Guan Xiao’s work traces the lineages and connections between disparate imagery and iconography sourced from the digital realm. The works on view imbue the flattening effect of the smartphone screen and generate cohesive textures from contrasting, and even conflicting, worlds to fuse old and modern, digital and analog, and natural and artificial modes. By juxtaposing discordant images and materials, the artist reconsiders the technological thrust of the present moment and the capacity for physical objects to store memory.
In From Leaves to Shields, Guan Xiao creates a new installation, paintings, and floor-based sculptures that explore design, technology, and our fractured relationship with the natural environment. Episodic poetry and visual references throughout the exhibition hone in on a more mnemonic approach to these themes. The works on view incorporate familiar motifs such as an apple emoji, plant life, and the color green—commonly associated with nature and environmentalism—and mimic figurative forms in their presentation.
In the central triptych, the artist further explores the natural environment and the human influence in the manipulation of natural resources—both for creative purposes and for more industrial uses, like the design of combat weaponry. The first of the three canvases is reminiscent of a paint palette, a recurring form in the artist’s practice, which likens the maker’s hand to the manufacturing engine in production. A plant stem with visible nodes prominently extends out across the two adjacent rectangular canvases. Plants are a critical icon in Guan Xiao’s presentation, both in their self-protective quality, similar to a shield, and in their ability to store information on a cellular level, which strengthens their relationship to the internet’s capacity to endlessly store data. The artist abstracts found images of foliage to find a more haptic sensibility in the composition, pulling the viewer closer to—as if touching—the textures and patterns organically constructed from the collaged elements. The rippled pixelation and contrasting qualities in light and color showcase the influence of—and Guan Xiao’s engagement with—Impressionist techniques combined with low-res images sourced online.
Throughout the show, bronze-cast sculptures of tree roots—an ongoing typology in the artist’s larger project—populate the space. In these works, known as Root Sculptures, Guan Xiao rethinks the value of traditional objects, making futuristic, anthropomorphic sculptures that stretch out over the floor and extend upwards with antenna-like additions, implying ideas of transmission or communication. The twisted and gnarled tree trunks are made using the ancient Chinese tradition of root carving, a process of sculpting and polishing tree roots into chairs, tea tables, and other functional design objects that have continued well into today. Guan Xiao has described her Root Sculptures as an ideal form: they are at once ready-made and naturally shaped by environmental conditions, causing the tree roots to curve in shape over long periods of growth. The tree itself creates lines and shapes in the negative space, embodying a figurative-like form in movement.
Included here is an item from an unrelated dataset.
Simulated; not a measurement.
{"formula": "CaCoP", "space_group": "P4/nmm", "property": "magnetic moments under pressure", "method": {"name": "r²SCAN+rVV10, from cells of slightly less and more volume with the shape and atoms relaxed, at 0 K", "program": "dft", "known_error": "In our tests of r²SCAN on three strongly magnetic metals, the net moment's fall with pressure was within 12% of the measured one in two of them, but three times too small in YFe₂, and in 29 crystals whose d ln m/d ln V was 1 or more, another meta-GGA found no magnetic order in half, and typically differed by a factor of two in the rest."}, "notes": ["Its molecules, chains or layers are only weakly bound to one another, so the modulus, and any slope per GPa, is rough.", "The remaining notes are on the crystal's structure and ground state.", "r²SCAN puts the magnetic metals Cr, Fe and Co too low in energy beside many of their compounds, so one that has been made can seem unstable, most of all where that element is among its competing phases.", "r²SCAN+rVV10 can give a metal moments that are too large, or that the real one lacks, and can choose the wrong order."], "caution": "The crystal's structure or ground state is in some doubt; see the notes after the results.", "values": {"log_moment_slope_with_log_volume": 0.48, "hydrostatic_bulk_modulus_GPa": 29.8}, "structure": {"origin_choice": 2, "cell": {"a": 3.755, "c": 7.96}, "sites": [["Ca", "2c", 0.25, 0.25, 0.3029], ["Co", "2a", 0.75, 0.25, 0], ["P", "2c", 0.25, 0.25, 0.8533]], "relaxed_in": "r²SCAN+rVV10", "starting_structure": "a calculated one from the Alexandria database"}, "ground_state": {"method": "r²SCAN+rVV10", "program": "dft", "energy_above_hull_meV_per_atom": 97, "magnetic_order": "ferromagnetic", "kind_of_order_is_decided_in_this_method": false}, "notes_on_the_results": {"notes": ["With 2% less and more volume (steps of 0.02 in ln V), and the shape and atoms relaxed, in the same magnetic order, the pressure changes by +0.56 and −0.63 GPa, which is a bulk modulus of 29.8 GPa. Each 1% of volume changes a by 0.05% and c by 0.89%.", "The integral of the spin density's size, which is 0.22 μB per atom, changes by −1.03% when squeezed and by +0.90% when stretched, so d ln m/d ln V is 0.48. The net moment changes by −0.009 and +0.003 μB per formula unit.", "The remaining notes are on the crystal's structure and ground state.", "The magnetic order is undecided, since the lowest states are too close to rank with confidence."]}, "run_times": {"this_property": ["r²SCAN+rVV10 relaxation in a fixed cell, 7 runs (6 atoms, 784 k-points, spin-polarised): from 13 s (2 steps) to 19 s (4 steps) on 16 vCPUs (AMD EPYC), summing to 1.8 min."]}}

In the installation, “Apples are the favorite food of butterflies.” she said. (2023), Guan Xiao combines several distinct objects to stage an independent environment within the exhibition. The figural sculptural object near the center of the installation continues the artist’s interest in how sculpture can mirror aspects of the human body. The other elements in the work form a subtle connection between the placement of specific fruits and materials in classical still lifes and human interpretation through memory associations. Together, they pose the question: can memory move beyond subjective interpretation and, instead, live in the physical properties of an object?
Across From Leaves to Shields, texts accompany the works on view, providing an entry point into each object from the artist’s perspective. While the narrative structure is not prescriptive, it functions as an alternative reading into the nuances of the material and narrative history of Guan Xiao’s work. The exhibition showcases life as it exists in the contemporary world and offers a perspective that life—in its excavation and co-opting of natural materials—is never far from nature’s influence.
Guan Xiao has been the subject of solo exhibitions at institutions worldwide including Bonner Kunstverein, Bonn, Germany (2019); Contemporary Art Museum St. Louis (2019); Kunsthalle Winterthur, Switzerland (2018); Jeu de Paume, Paris (2016); and Institute of Contemporary Arts, London (2016). Recent and notable group exhibitions include Post-Capital, Kunsthal Charlottenborg, Copenhagen (2022); Though It’s Dark, Still I Sing, 34th Bienal de São Paulo, Brazil (2021); Viva Arte Viva, 57th Venice Biennale, Venice, Italy (2017); La vie moderne, 13th Lyon Biennale of Contemporary Art, Lyon, France (2015); and Surround Audience, 2015 New Museum Triennial, New York. Her work is in the permanent collections of institutions including the Museum Ludwig, Cologne, Germany; K11 Art Foundation, Hong Kong; Kunstmuseum St. Gallen, Switzerland; Long Museum, Shanghai; Grand Duke Jean Museum of Modern Art (MUDAM), Luxembourg; Boros Collection, Berlin; Fondazione Sandretto Re Rebaudengo, Torino, Italy; and Start Museum, Shanghai. Guan Xiao lives and works in Beijing.